The first fault line is ethnic. Although more than 80 per cent of the
people are Arabs, most of the region's other ethnicities also have a
presence. There are Kurds, Armenians, Turks, Turkmens, Circassians and
Greeks.
Because of borders fixed by colonial powers, large segments of the
Arab population have kith and kin in neighbouring countries. Deir
Az-Zawr tribes stretch into Iraq, while the Shammar have branches in
Iraq, Jordan, Kuwait and Saudi Arabia. The Hauranis have relatives in
Lebanon, Jordan and Israel. President Assad's Alawite community has
branches in Turkey and Lebanon. The Kurds have ties with those in
Iraq, Armenia and Turkey, and the Druze with Lebanon, Jordan and
Israel.
The next fault line is religious. Again, almost all religions and
sects of the region are present. Sunni Muslims account for 72 per cent
of the population and Christians of a dozen denominations represent 12
per cent. The Druze, the Sabaeans and the Nusairis account for 16 per
cent. Syria is the only Arab country in the Middle East outside Israel
still to have a tiny Jewish community.
As for ideology, the ideas that produced the Muslim Brotherhood were
nurtured in Syria when Rashid Rida and his journal al-Manar (The
Lighthouse) campaigned for a new-style Islamic state more than 100
years ago. It was also in Syria that the Baath (Renaissance) Party,
inspired by European fascism, was formed. Michel Aflaq, its principal
theoretician, was a Syrian Christian.
Pan-Arab unity began in Syria with the 1958 merger with Egypt and the
creation of the United Arab Republic. Syria was also the first to tire
of it and walk out in 1961. Since the 1960s Syria has specialised in
hosting radicals ranging from a dozen Palestinian groups to the
Armenian fascist Dashnak Party.
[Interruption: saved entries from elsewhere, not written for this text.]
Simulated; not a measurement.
{"formula": "Rb2Sc(IO3)6", "space_group": "R-3", "property": "relaxed structure and formation energy", "method": {"name": "r²SCAN", "program": "our DFT code", "known_error": "On oxides and halides in our tests, it missed measured formation enthalpies by 0.07 eV per atom and volumes by 1% on average. Its competing phases and elements may have used any of our builds. Put on one zero, their energies agreed within 0.13 meV per atom in nine of ten, but about one magnetic run in fifty ended in another state."}, "notes": ["A learned potential took the relaxation's first steps, and DFT finished it. No distortion of lower symmetry was looked for, except any that an order of spins or orbitals brings, so the crystal may be unstable against one.", "The values with spin–orbit coupling rest on a further run, with no atom moved. All the others leave it out. In our tests on six compounds, our DFT code and VASP differed by 0.01 eV per atom on average in the coupling's effect on the formation energy.", "The hull is built from a list of measured and predicted phases of these elements, in the same method. Most of those were relaxed by a learned potential and then loosely by DFT, which in a few left the potential's cell as it was.", "In our tests the cohesive energies of 22 transition metals missed by 0.4 eV per atom on average, and a compound carries its elements' errors in proportion.", "The states at the Fermi level are averaged over about 0.1 eV.", "A label such as O1 counts that element's sites, in the structure's order.", "The formation energy is relative to bcc Rb, hcp Sc (ferromagnetic in r²SCAN, unlike the real metal; the moments lower that metal by about 40 meV per Sc atom), solid I₂ and O₂ molecules.", "Our list of phases has no other structure of this formula, so none was compared."], "caution": "Some of these results are doubtful; see the notes after them.", "structure": {"cell": {"a": 11.642, "c": 11.389}, "sites": [["Rb", "6c", 0, 0, 0.3339], ["Sc", "3a", 0, 0, 0], ["I", "18f", 0.0186, 0.4011, 0.7801], ["O", "18f", 0.0393, 0.5735, 0.3611], ["O", "18f", 0.0505, 0.1584, 0.1139], ["O", "18f", 0.0685, 0.5478, 0.1215]], "relaxed_in": "r²SCAN", "before_relaxation": {"source": "a guess, made by putting other elements into another crystal's structure, and relaxing or resizing it with learned potentials", "space_group": "R-3", "cell": {"a": 11.589, "c": 11.446}, "sites": [["Rb", "6c", 0, 0, 0.3311], ["Sc", "3a", 0, 0, 0], ["I", "18f", 0.0164, 0.4022, 0.7817], ["O", "18f", 0.0433, 0.575, 0.3603], ["O", "18f", 0.0574, 0.1601, 0.1137], ["O", "18f", 0.0719, 0.5451, 0.1201]]}}, "values": {"formation_energy_eV_per_atom": -0.865, "energy_above_hull_meV_per_atom": 29, "cohesive_energy_eV_per_atom": 3.24, "band_gap_eV": 0.0, "states_at_fermi_level_per_eV_per_atom": 0.35, "unenhanced_sommerfeld_coefficient_mJ_per_K2_per_mol_of_atoms": 0.83, "density_g_per_cm3": 4.71, "volume_Å3_per_atom": 16.5, "magnetic_order": "none", "formation_energy_with_spin_orbit_eV_per_atom": -0.851, "band_gap_with_spin_orbit_eV": 0.0, "states_at_fermi_level_with_spin_orbit_per_eV_per_atom": 0.35, "dimensions_of_bonding": 3, "is_polar": false, "nearest_neighbours_Å": {"I–O": 1.8, "Sc–O": 2.08, "Rb–O": 2.99}, "neighbours": {"Rb": "9 O (3 at 2.99, 3 at 3.01 and 3 at 3.05 Å) [3 more O at 3.60 Å]", "Sc": "6 O at 2.08 Å [ScO₆ octahedron, angles 85 to 95°]", "I": "3 O (1 at 1.80, 1 at 1.82 and 1 at 1.83 Å) [IO₃ trigonal pyramid]", "O1": "1 I at 1.82 Å and 1 Rb at 3.05 Å", "O2": "1 I at 1.83 Å, 1 Sc at 2.08 Å (I–O–Sc 138°) and 1 Rb at 2.99 Å", "O3": "1 I at 1.80 Å and 1 Rb at 3.01 Å"}, "shortest_distances_of_other_pairs_Å": {"Rb–Rb": 3.78, "Rb–Sc": 3.8}, "lowest_mixture_of_other_formulas": [{"formula": "Rb3Sc(IO3)6", "space_group": "P-1", "share_of_atoms": 0.691, "formation_energy_eV_per_atom": -1.018, "structure_is_by_analogy": true}, {"formula": "Sc(IO3)3", "space_group": "R-3", "share_of_atoms": 0.161, "formation_energy_eV_per_atom": -1.002, "structure_is_from": "the Materials Project"}, {"formula": "I2O5", "space_group": "P2_1/c", "share_of_atoms": 0.13, "formation_energy_eV_per_atom": -0.221, "structure_is_from": "the Materials Project"}, {"formula": "O2", "space_group": "C2/m", "share_of_atoms": 0.018, "formation_energy_eV_per_atom": -0.028, "structure_is_from": "the Materials Project"}], "energy_above_that_mixture_meV_per_atom": 29}, "notes_on_the_results": {"notes": ["Through its 6 O, Sc shares corners with 6 I. Through its 3 O, I shares a corner with 1 Sc. That count leaves out Rb.", "The relaxed crystal is itself among the listed phases, one built by analogy with a form of Rb₂TiI₆O₁₈.", "No lower state came from starting with parallel spins. The relaxation ended with a net 0.27 μB in its cell of 27 atoms, which counts as only a trace, so the final run had no spin.", "Its Fermi level lies about 0.1 eV below a gap of about 3.9 eV, with 1 hole between them for every 27 atoms. A functional without exact exchange, or a high symmetry, can spread out a carrier that the real crystal traps."]}, "run_times": {"relaxation_and_ground_state": ["The learned potential PET-MAD, first guess at the structure, which DFT may not use (27 atoms): 16 s on 4 vCPUs (AMD EPYC).", "Our DFT code, r²SCAN single point, 2 runs (27 atoms): 22 s (54 k-points, light settings) and 37 s (3×3×3 k-mesh, spin-polarised) on 4 vCPUs (Intel Xeon).", "Our DFT code, r²SCAN single point, 4 runs (27 atoms): from 7 s (54 k-points, spin-polarised, light settings) to 33 s (250 k-points, spin-polarised) on 16 vCPUs, summing to 88 s.", "Our DFT code, r²SCAN relaxation, 2 runs (27 atoms, 100 k-points, spin-polarised, 7 steps): 63 s to 1.7 min each on 16 vCPUs (Intel Xeon).", "Our DFT code, r²SCAN single point with band energies (27 atoms, 5×5×5 k-mesh, bands at 108 k-points): 45 s on 16 vCPUs (Intel Xeon).", "Our DFT code, r²SCAN single point with density of states (27 atoms, 54 k-points, 432-point k-mesh for the density of states): 33 s on 16 vCPUs (Intel Xeon).", "Our DFT code, r²SCAN+SOC single point with density of states (27 atoms, 54 k-points, 432-point k-mesh for the density of states): 82 s on 16 vCPUs (Intel Xeon).", "Together these used 1.9 vCPU-hours."]}}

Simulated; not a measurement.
{"formula": "CsGeBr3", "space_group": "Pm-3m", "property": "surface energy and band edges", "of": {"face": "(3 1 0)", "termination": "half a plane of Br, with CsGeBr at 0.87 Å beneath it as cut"}, "method": {"name": "r²SCAN+rVV10 on a slab, with HSE06 for the band edges that are marked so", "program": "dft", "known_error": "In our tests on ten faces, ionisation energies were on average 0.4 eV off in HSE06 and 0.8 in r²SCAN, and up to 1.1 and 1.7 too low (MgO), and seven faces' affinities 0.3 and 0.4 eV off on average, and up to 0.9 and 1.2; the surface energy is untested."}, "notes": ["The cut leaves half of one plane on each side, and a face that ends in a whole plane can have very different values.", "The cut breaks 14.7 Cs–Br (3.88 Å) and 4.2 Ge–Br (2.75 Å) bonds per nm², for the two new faces together.", "The slab is bare and stoichiometric. A learned potential (PET-OMat) chose its cut and starting positions, from which r²SCAN+rVV10 relaxed it, with its middle held. A reconstruction may have been missed.", "The remaining notes are on the crystal's structure and ground state.", "A real form can lie above another if it is made at high pressure or temperature. DFT can also misrank two forms, as r²SCAN puts rutile above anatase, and hcp Co above bcc."], "caution": "Some of these results are doubtful; see the notes after them.", "structure": {"cell": {"a": 5.493}, "sites": [["Cs", "1a", 0, 0, 0], ["Ge", "1b", 0.5, 0.5, 0.5], ["Br", "3c", 0, 0.5, 0.5]], "relaxed_in": "r²SCAN+rVV10", "starting_structure": "a calculated one from the Materials Project", "slab": {"atoms": 90, "thickness_A": 15.6, "surface_cell": {"a": 10.99, "b": 17.37, "gamma": 90.0}}}, "values": {"surface_energy_J_per_m2": null, "ionisation_energy_eV": 4.3, "electron_affinity_eV": 3.74, "ionisation_energy_hse06_eV": 4.44, "electron_affinity_hse06_eV": 3.57, "gap_at_face_eV": 0.55, "tensile_surface_stress_averaged_over_directions_N_per_m": -0.1, "outer_atoms_move_out_from_slab_middle_A": {"Br": {"least": -0.19, "greatest": 0.04}}}, "ground_state": {"method": "r²SCAN+rVV10", "program": "dft", "energy_above_hull_meV_per_atom": 8, "magnetic_order": "none"}, "notes_on_the_results": {"notes": ["Relaxed in a learned potential, the crystal would itself distort in this face's cell. That may have lowered the surface energy by up to 0.03 J/m², so it isn't given as a value. The slab's free planes may have distorted too, so its other values are less sure.", "Another cut of this face, which the learned potential puts about as low or lower, wasn't calculated to the end or failed a check.", "The remaining notes are on the crystal's structure and ground state.", "The crystal lies 8 meV per atom above another structure of this formula, one from the Materials Project in space group R3m.", "At its size, the gap in r²SCAN+rVV10 is typically 20 to 40% too narrow, by our tests, and can be under half the real one."]}, "run_times": {"this_property": ["The learned potential PET-OMat, first guess at the structure, which DFT may not use (5 atoms): 8 s on 4 vCPUs (AMD EPYC).", "The learned potential PET-OMat, screening and relaxations of candidate slabs, 4 runs (at most 128 atoms): from 47 s (1 face) to 2.4 min (7 faces) on 16 vCPUs, summing to 5.7 min.", "r²SCAN+rVV10 relaxation in a fixed cell, 12 runs (cell with vacuum): from 22 s (50 atoms, 6 k-points, 5 steps) to 3.6 min (90 atoms, 6 k-points, 7 steps) on 16 vCPUs, summing to 15 min.", "r²SCAN+rVV10 single point, 22 runs: from 8 s (5 atoms, 304 k-points) to 3.5 min (90 atoms, 6 k-points, cell with vacuum) on 16 vCPUs, summing to 17 min.", "r²SCAN+rVV10 single point, 2 runs (10 atoms): 10 s (120 k-points) and 37 s (132 k-points) on 4 vCPUs.", "r²SCAN+rVV10 single point with band energies, 6 runs (cell with vacuum): from 72 s (70 atoms, 12 k-points, bands at 14 k-points) to 3.8 min (90 atoms, 8 k-points, bands at 10 k-points) on 16 vCPUs, summing to 16 min.", "r²SCAN+rVV10 single point with band energies, 2 runs (5 atoms, bands at 1 k-point): 6 s (5×5×5 k-mesh) and 8 s (108 k-points) on 4 vCPUs (Intel Xeon).", "HSE06 single point with band energies (5 atoms, 5×5×5 k-mesh, bands at 1 k-point): 13 s on 16 vCPUs (AMD EPYC).", "HSE06 single point, 5 runs (cell with vacuum): from 92 s (60 atoms, 2 k-points) to 13 min (50 atoms, 6 k-points) on 16 vCPUs, summing to 23 min.", "Together these used 21 vCPU-hours.", "These runs were for 6 cuts of its faces together."]}}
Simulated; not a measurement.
{"formula": "SrTiH5", "space_group": "Pnma", "property": "relaxed structure and formation energy", "method": {"name": "r²SCAN", "program": "dft", "known_error": "On compounds other than oxides and halides in our tests, it missed measured formation enthalpies by 0.06 eV per atom and volumes by 1.6% on average. Its competing phases and elements may have used any of our builds. Put on one zero, their energies agreed within 0.13 meV per atom in nine of ten, but about one magnetic run in fifty ended in another state."}, "notes": ["A learned potential took the relaxation's first steps, and DFT finished it. No distortion of lower symmetry was looked for, except any that an order of spins or orbitals brings, so the crystal may be unstable against one.", "The hull is built from a list of measured and predicted phases of these elements, in the same method. Most of those were relaxed by a learned potential and then loosely by DFT, which in a few left the potential's cell as it was.", "In our tests the cohesive energies of 22 transition metals missed by 0.4 eV per atom on average, and a compound carries its elements' errors in proportion.", "The formation energy leaves out zero-point energy, which matters with so much hydrogen.", "A label such as H1 counts that element's sites, in the structure's order.", "The formation energy is relative to fcc Sr (ferromagnetic in r²SCAN, unlike the real metal; the moments lower that metal by about 8 meV per Sr atom), ω-Ti (lower in r²SCAN than its usual form) and H₂ molecules.", "Our list of phases has no other structure of this formula, so none was compared.", "A non-collinear magnetic order, of which none was calculated, may be lower.", "Its gap is called direct or indirect in the zone of the magnetic cell, which is twice as large as the crystal's primitive cell and folds its bands.", "r²SCAN can choose the wrong magnetic order, or give one to a crystal that really has none."], "caution": "Some of these results are doubtful; see the notes after them.", "structure": {"cell": {"a": 4.692, "b": 5.191, "c": 12.241}, "sites": [["Sr", "4c", 0.2378, 0.25, 0.0989], ["Ti", "4c", 0.2377, 0.25, 0.8025], ["H", "4c", 0.3403, 0.25, 0.651], ["H", "8d", 0.0059, 0.5023, 0.7406], ["H", "8d", 0.249, 0.0171, 0.9198]], "relaxed_in": "r²SCAN", "before_relaxation": {"source": "a guess, made by putting other elements into another crystal's structure, and relaxing or resizing it with learned potentials", "space_group": "Pnma", "cell": {"a": 4.517, "b": 5.203, "c": 12.302}, "sites": [["Sr", "4c", 0.2461, 0.25, 0.0988], ["Ti", "4c", 0.2392, 0.25, 0.804], ["H", "4c", 0.3173, 0.25, 0.6545], ["H", "8d", 0.0004, 0.5061, 0.7431], ["H", "8d", 0.2469, 0.0163, 0.9209]]}}, "values": {"formation_energy_eV_per_atom": -0.546, "energy_above_hull_meV_per_atom": 0, "cohesive_energy_eV_per_atom": 3.14, "band_gap_eV": 0.67, "gap_is_direct": false, "least_direct_gap_eV": 0.72, "density_g_per_cm3": 3.13, "volume_Å3_per_atom": 10.65, "magnetic_order": "antiferromagnetic", "kind_of_order_is_decided_in_this_method": true, "net_moment_μB_per_formula_unit": 0.0, "dimensions_of_bonding": 3, "is_polar": false, "nearest_neighbours_Å": {"Ti–H": 1.86, "Sr–H": 2.47}, "neighbours": {"Sr": "12 H at 2.47 to 2.79 Å", "Ti": "8 H at 1.86 to 1.95 Å", "H1": "2 Ti at 1.92 and 1.95 Å (88° apart) and 2 Sr at 2.70 Å", "H2": "2 Ti at 1.86 and 1.89 Å (91° apart) and 2 Sr at 2.47 and 2.61 Å", "H3": "1 Ti at 1.88 Å and 3 Sr (1 at 2.50, 1 at 2.68 and 1 at 2.79 Å)"}, "shortest_distances_of_other_pairs_Å": {"Ti–Ti": 2.67, "Sr–Ti": 3.6}, "lowest_mixture_of_other_formulas": [{"formula": "SrH2", "space_group": "Pnma", "share_of_atoms": 0.429, "formation_energy_eV_per_atom": -0.661, "structure_is_from": "the Materials Project"}, {"formula": "TiH2", "space_group": "I4/mmm", "share_of_atoms": 0.429, "formation_energy_eV_per_atom": -0.544, "structure_is_from": "the Materials Project"}, {"formula": "H2", "share_of_atoms": 0.143}], "energy_above_that_mixture_meV_per_atom": -29}, "notes_on_the_results": {"notes": ["Through its 12 H, Sr shares faces with 4 Ti, edges with 8 Sr and 3 Ti, and corners with 2 Sr. Through its 8 H, Ti shares faces with 4 Sr and 2 Ti, and edges with 3 Sr.", "Without a U, the gap in r²SCAN of a compound with moments on an open d shell can be several times too narrow."]}, "run_times": {"relaxation_and_ground_state": ["The learned potential PET-MAD, first guess at the structure, which DFT may not use (28 atoms): 14 s on 4 vCPUs (AMD EPYC).", "r²SCAN single point (28 atoms, 32 k-points, spin-polarised): 13 s on 4 vCPUs (AMD EPYC).", "r²SCAN single point, 18 runs: from 4 s (28 atoms, 120 k-points, light settings) to 37 s (56 atoms, 72 k-points, spin-polarised, light settings) on 16 vCPUs, summing to 6.0 min.", "r²SCAN relaxation, 3 runs: from 13 s (28 atoms, 144 k-points, 6 steps) to 31 s (28 atoms, 144 k-points, spin-polarised, 6 steps) on 16 vCPUs, summing to 68 s.", "r²SCAN single point with band energies, 3 runs (56 atoms, 72 k-points, spin-polarised): from 50 s (bands at 132 k-points) to 3.0 min (bands at 46 k-points) on 16 vCPUs, summing to 5.1 min.", "Together these used 3.3 vCPU-hours."]}}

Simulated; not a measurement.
{"formula": "Pb2NbO2(SeO3)2Cl", "space_group": "P2_1", "property": "piezoelectric response", "method": {"name": "r²SCAN, from the Berry phases and stresses of strained cells, the Born charges and the vibrations at Γ, at 0 K", "program": "dft", "known_error": "In our tests of r²SCAN on three crystals like wurtzite, d₃₃ was 2 to 20% from the measured one, and a soft crystal's coefficients, or those whose electrons' and atoms' parts largely cancel, can be much further off."}, "notes": ["The coefficients are the independent ones of one domain, in Voigt's notation, with x along a and y in the plane of a and b. e is for a held strain, and d for a free crystal. Both change sign in the inverted crystal.", "The values leave out spin–orbit coupling.", "The remaining notes are on the crystal's structure and ground state.", "The gap in r²SCAN is typically 20 to 30% too narrow, by our tests."], "structure": {"cell": {"a": 8.656, "b": 5.429, "c": 10.803, "beta": 112.31}, "sites": [["Pb", "2a", 0.1837, 0, 0.202], ["Pb", "2a", 0.3122, 0.4523, 0.5213], ["Nb", "2a", 0.342, 0.4465, 0.9302], ["Se", "2a", 0.1142, 0.9479, 0.7932], ["Se", "2a", 0.483, 0.4443, 0.2715], ["Cl", "2a", 0.1421, 0.9306, 0.4523], ["O", "2a", 0.0918, 0.3998, 0.2654], ["O", "2a", 0.1262, 0.2184, 0.8807], ["O", "2a", 0.1759, 0.7344, 0.923], ["O", "2a", 0.3185, 0.3815, 0.1267], ["O", "2a", 0.3289, 0.505, 0.7648], ["O", "2a", 0.421, 0.6967, 0.3339], ["O", "2a", 0.4383, 0.2198, 0.3672], ["O", "2a", 0.4695, 0.1415, 0.9637]], "relaxed_in": "r²SCAN", "starting_structure": "a measured one from the Crystallography Open Database"}, "values": {"largest_longitudinal_e_C_per_m2": 1.04, "largest_longitudinal_d_pC_per_N": 10.0, "largest_shear_d_pC_per_N": 11.1, "size_of_hydrostatic_d_pC_per_N": 11.1, "largest_longitudinal_g_mV_m_per_N": 36.8, "largest_thickness_coupling_k2_percent": 3.9, "largest_shear_thickness_coupling_k2_percent": 0.9, "largest_clamped_film_e31f_C_per_m2": 0.36, "largest_harvesting_figure_GPa": 0.82, "e_C_per_m2": {"e14": 0.2, "e16": 0.18, "e21": 0.25, "e22": 1.03, "e23": 0.45, "e25": 0.15, "e34": 0.04, "e36": 0.07}, "d_pC_per_N": {"d14": 6.7, "d16": 3.8, "d21": -3.0, "d22": 10.0, "d23": 4.1, "d25": 5.3, "d34": 0.8, "d36": 2.2}, "elastic_constants_GPa": {"C11": 38.7, "C12": 23.0, "C13": 24.5, "C22": 101, "C23": 15.4, "C33": 94.6, "C44": 25.0, "C55": 24.2, "C66": 28.9, "C15": 6.7, "C25": 5.5, "C35": -3.3, "C46": 10.0}}, "ground_state": {"method": "r²SCAN", "program": "dft", "energy_above_hull_meV_per_atom": 0, "magnetic_order": "none"}, "notes_on_the_results": {"notes": ["The longitudinal e is largest in size along b, at +1.04 C/m². Of that, −0.14 comes from the electrons with the atoms held, and +1.18 from the atoms' shifts.", "A plate's most nearly longitudinal thickness vibration has a coupling k² of up to 3.9%, with the plate's normal along b. Along it, the static permittivity with the cell held is 29.2, and the stiffness against stretching is 101 GPa. A shear thickness vibration's k² is up to 0.9%, with the normal along (x, y, z) = (0.94, 0.00, 0.33). Its motion is along (x, y, z) = (0.00, 1.00, 0.00), with an e of 0.25 C/m² in size and a stiffness at zero field of 34.7 GPa. The static permittivity along that normal is 21.1.", "In a film that its substrate holds in the plane, the transverse coefficient e₃₁,f, which is the charge on its faces for a stretch in the plane, is up to 0.36 C/m² in size, with the film's normal along (x, y, z) = (−0.44, 0.74, 0.51). With that normal, e₃₁,f is +0.36 C/m² for a stretch along (x, y, z) = (0.16, −0.49, 0.86), against +0.06 for one across that. Of the +0.36, +0.02 comes from the electrons with the atoms held, and +0.34 from the atoms' shifts, to which the vibration at 185 cm⁻¹ (57% O and 33% Nb, by kinetic energy) gives +0.19. The harvesting figure e₃₁,f²/ε is up to 0.82 GPa, with the normal along (x, y, z) = (−0.68, 0.40, 0.61), where e₃₁,f is 0.34 C/m² in size and the film's relative permittivity is 16.1.", "In size, the largest longitudinal d is 10.0 pC/N, along b. The largest voltage coefficient g of a plate with electrodes on its faces, which is d over the free crystal's permittivity, both along its normal, is 36.8 mV m/N, along b. The largest shear coefficient of any cut is 11.1 pC/N in size, with the field along (x, y, z) = (0.63, 0.78, −0.07), and the shear in a plane that contains the field. The hydrostatic coefficient, which is the polarisation that an equal pressure on all sides gives, is 11.1 pC/N in size. For a field along the polar axis, in whichever sense gives the larger result, the least of the three principal strain coefficients is −3.9 pC/N."]}, "run_times": {"this_property": ["r²SCAN DFPT Γ-point phonons, permittivity and Born charges with their ground state (28 atoms, 36 k-points, further k-points of its own for the field's response): 2.9 min on 16 vCPUs (AMD EPYC).", "r²SCAN single point with Berry-phase polarisation, 9 runs (28 atoms, 45 k-points): 15 to 50 s each on 16 vCPUs, summing to 4.5 min.", "Together these used 2.0 vCPU-hours."]}}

And it was in Syria that pan-Kurdism
found its most radical expression in the PKK, seeking a "proletarian
state" in southeastern Turkey.
Then there is the geographical fault-line. For the virtually
landlocked Iraq and Jordan, Syria is the way to the Mediterranean. In
recent years, Syria has also emerged as Iran's bridgehead to the
Mediterranean with the Iranian navy securing "mooring rights" in
Tartus, where Russia maintains a base.
Because the Euphrates passes through its territory, Syria controls 40
per cent of Iraq's water. Until not long ago, Iraq exported almost a
third of its oil via pipelines in Syria.
Syria has irredentist problems with all its neighbours. It hopes to
regain control of the Golan Heights, seized by Israel in 1967, and
claims ownership of Shabaa, which initially belonged to Lebanon. For
decades Syria tried to annex Lebanon in all but name and maintained
30,000 troops there until 2005.
Successive Syrian rulers managed a balancing act by refusing to join
alliance blocs. Hafez Assad, Bashar's father, became the only Arab
leader to have one-on-one summits with all US presidents from Nixon to
Clinton. Bashar scrapped that policy by drawing too close to Iran and
Russia and helping to undermine pro-West Arab regimes. His survival
would be a victory for Russia and Iran, which would use it to raise
their regional profile. Assad's fall would shift the balance of power
in favour of the West and its regional allies in Egypt, Jordan, Turkey
and Saudi Arabia.
Although the Cold War is supposed to be over, we are witnessing a new
version being fought in Syria. The outcome could be as momentous for
the Middle East as the end of the original Cold War was for Europe.